It is objected that Comstock’s checks for $20,000 were not an actual contribution in cash to the assets of the firm, even if there was no agreement by the general partners to withhold presentation, and even if they were good when delivered to the general partners. The early decisions construing limited partnership statutes were very *624strict, and a literal compliance with the statute was enforced. In some states, notably in Massachusetts, this construction of such a law is still maintained. Haggerty v. Foster, 103 Mass. 17. In others a more reasonable view has been taken of late, and all that is required is a substantial compliance with the provisions of the statute, in good faith. Manhattan Co. v. Laimbeer, 108 N. Y. 581, 15 N. E. 712; White v. Eiseman, 134 N. Y. 301, 31 N. E. 276. This is the rule of construction adopted by the supreme court of Michigan in enforcing the statute. Hogan v. Hadzsits, 113 Mich. 282, 71 N. W. 1092.

Comstock’s checks were certified, and it is expressly held by the court of appeals of New York that such instruments are equivalent to cash. White v. Eiseman, 134 N. Y. 301, 31 N. E. 276. But it is said that as the certificate was by Comstock, the president of the Alpena Banking Company, of his own check, the check was not certified in such a way as to bind the company. We shall not enter upon a discussion of this objection, because we are of opinion that a check, though uncertified, if good when delivered and paid when presented, is a contribution, in cash in good faith, although it may not be presented until after the filing of the certificate. If the check is good the general partners may obtain the money upon it at any time. If the drawer is dishonest, and subsequently reduces his bank balance so that the check is dishonored, this is conclusive evidence that the delivery of the check was not payment in cash in good faith, and the penal liability of the special partner accrues. The payment of checks as cash is in accordance with a well-known and reasonable usage of merchants, and we can see no reason why the statutes concerning limited partnerships should not be construed in the light of that usage. In the case of In re Palliser, 136 U. S. 263, 10 Sup. Ct. 1035, Mr. Justice Gray, speaking for the supreme court, defines the word “cash,” used in a criminal statute, as follows:

“The word ‘cash,’ in this statute, as in common speech, means ready money, or money in hand, either in current coin or other legal tender, or in bank bills, or checks paid and received as money, and does not include promises to pay money in the future.”
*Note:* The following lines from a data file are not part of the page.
A fitted model's guesses for real and hypothetical materials (not first-principles results).

PtZrO4 (Pmn21, No. 31)
functional: ML-r2SCAN
mean lattice thermal conductivity with one isotope of each element at 300 K by the Boltzmann equation in r2SCAN: 20 W/(m K)

SrBiSe3 (P212121, No. 19), neutral vacant bismuth site (VBi), Bi-rich
functional: ML-r²SCAN+rVV10
formation energy: 2.4 eV

Im-3m W(111) on Ia-3 Gd2O3(110)
functional: ML-r²SCAN+rVV10 with HSE06 band edges
remark: this method failed a lab check; 4f levels left out
electron barrier: 1.3 eV

HfCr electrode on Al2O3
functional: ML-r2SCAN
remark: a learned potential made the glass; this method failed a lab check
effective work function: 3.6 eV

PdAsSe4 (P2/m)
functional: ML-r2SCAN
bulk modulus: 37 GPa

PbTa2O6 (Pnma)
functional: ML-PBEsol
bulk modulus: 124 GPa

largely disordered Cr3Ca electrode on Al2O3
functional: ML-r2SCAN
remark: a learned potential made the glass
unrelaxed work of separation: 3.7 J/m²

interface of AlGaAs (Al content 68.75%) with GaAs grown on InAs(001)
functional: ML-HSE06 with spin–orbit coupling
remark: this method failed a lab check
electron barrier from the first layer into the second: -0.5 eV

Sr2BiY3O8 (P4/mbm, No. 127)
functional: ML-r2SCAN
predicted band gap: 2.6 eV

Ca5Cu2N4 (P4/ncc)
functional: ML-r2SCAN
mean electron effective mass: 0.9 electron masses

YMoN3 (010) surface (P21/m, No. 11)
functional: ML-r2SCAN
ionization potential: 5.2 eV

WMoS4 (Amm2, No. 38), interstitial hydrogen (H_i)
functional: ML-DD-RSH-CAM
remark: further charges may be stable
transition level above valence band (0/-1): 1.3 eV

TaTi3Ge4As4 (P3m1, No. 156)
functional: ML-r²SCAN+rVV10
formation energy: -0.5 eV per atom

Cr2Fe5 (100) surface (C2/m, No. 12)
functional: ML-r2SCAN
surface energy: 2.5 J/m²

amorphous Hf55Al45 oxynitride with 32% N
functional: ML-r²SCAN+rVV10
remark: a learned potential made the glass
formation energy: -2.8 eV/atom

Au(111) on a RuB2(110) substrate
functional: ML-r²SCAN+rVV10
remark: this method failed a lab check
work of separation: 2.7 J/m²

HgCd2Se2S (Cmc21, No. 36), fluorine at the sulfur position (FS), Δμ at the growth limit of lowest defect ΔHf
functional: ML-r²SCAN+rVV10 with HSE06 band edges
remark: further charges may be stable
formation energy with Fermi level in mid gap: 0.6 eV

glassy ZrO2-Al2O3 (molar ratio 80.2:19.8)
functional: ML-r²SCAN+rVV10
remark: a learned potential made the glass
density: 4.9 g/cm³

interface of In0.375Al0.625As0.375P0.625 with Ge grown on Ge(001)
functional: ML-HSE06 with spin–orbit coupling
remark: this method failed a lab check
hole barrier from the first layer into the second: -1.1 eV

LiAgO (I4/mmm, No. 139)
functional: ML-r2SCAN
remark: without LO-TO splitting
highest zone-center phonon frequency: 579 cm⁻¹

PtTe2 in contact with AlAs(001)
functional: ML-r²SCAN with HSE06 band edges
remark: this method failed a lab check
electron barrier: 1.0 eV

Cu2La2O5 (Cmce, No. 64)
functional: ML-r2SCAN
electronic permittivity by r2SCAN: 6.3

glassy Zr58Ta27Ti8N7
functional: ML-r2SCAN
remark: a learned potential made the glass
formation energy: -0.1 eV/atom

glassy In36S34Ge22Nb8
functional: ML-r²SCAN with HSE06's shift
remark: a learned potential made the glass; this method failed a lab check
predicted Tauc gap: 0.7 eV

This, it seems to us, is a sufficient support for our conclusion. Doubtless the weight of authority in the construction of limited partnership statutes is to the contrary; but, as already said, the trend of modern cases is towards a more liberal and sensible view of such statutory requirements. Their purpose is to secure the actual payment of the money into the capital of the firm, and, failing that, to hold the special partner to a general liability. It seems to us that our construction of the statute secures this end, and it does not entrap the honest and unwary into unexpected liabilities, by enforcing a stricter rule as to what are cash payments than obtains in the commercial community. There is nothing in the decisions of the supreme court of Michigan upon this statute which prevents our giving such a construction to it as we think its language and its policy require. Rothchild v. Hoge, 43 Fed. 97. The judgment of the circuit court is affirmed.